▶ **Problem requirements**:
Would you count the lines in the material below that include the string "cell"? Only the number is needed.

▶ **Data extracts**:
Relaxed surfaces of RbPO3 (Cmcm)

Miller indices refer to the conventional cell with roughly a = 6.1 Å, b = 13.4 Å, c = 4.9 Å. A slab's termination, or an adsorbate's site, needn't be the most stable one. Unless it was free, the lattice is the bulk crystal's, which may come from another functional.

A (110) slab (18 O, 6 P and 6 Rb atoms), relaxed in r2SCAN with the first 10 atoms held:
30
Lattice="4.8304 0 0 0 7.1507 0 0 0 30.5695" pbc="T T F"
O 3.623 1.408 13.375
Rb 3.623 4.409 13.408
P 3.623 1.259 14.855
O 1.208 5.319 14.863
O 0 0.324 15.285
O 2.415 0.324 15.285
O 3.623 2.48 15.707
P 1.208 6.54 15.714
Rb 1.208 3.39 17.161
O 1.208 6.391 17.195
O 3.623 6.193 8.276
Rb 3.623 1.698 8.691
O 2.425 4.341 9.458
O 4.82 4.341 9.458
P 3.623 5.426 9.536
O 1.208 2.304 10.135
P 1.208 3.787 10.341
O 3.623 6.137 10.847
O 1.208 4.355 11.711
Rb 1.208 0.196 12.06
Rb 3.623 0.453 18.509
O 3.623 3.444 18.859
O 1.208 1.662 19.723
P 3.623 4.012 20.229
O 3.623 5.495 20.435
P 1.208 2.373 21.033
O 0.01 3.458 21.111
O 2.405 3.458 21.111
Rb 1.208 6.101 21.878
O 1.208 1.606 22.294
Relaxed structures: SbVSe4

In SbVSe4, every Se atom was replaced by S or Te. Each began in the structure of SbVSe4, and the atoms and the lattice relaxed within its symmetry.

SbVS4 (P63/mmc), held on the lattice of SbVSe4, spin-polarized, relaxed in PBE+D3(BJ) (GPAW):
{"group": "P6_3/mmc", "cell": {"a": 3.535, "c": 24.405}, "sites": [["S", "4f", "1/3", "2/3", 0.0542], ["S", "4f", "1/3", "2/3", 0.6795], ["Sb", "2b", 0, 0, 0.25], ["V", "2a", 0, 0, 0]]}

▶ **Completed task**:
2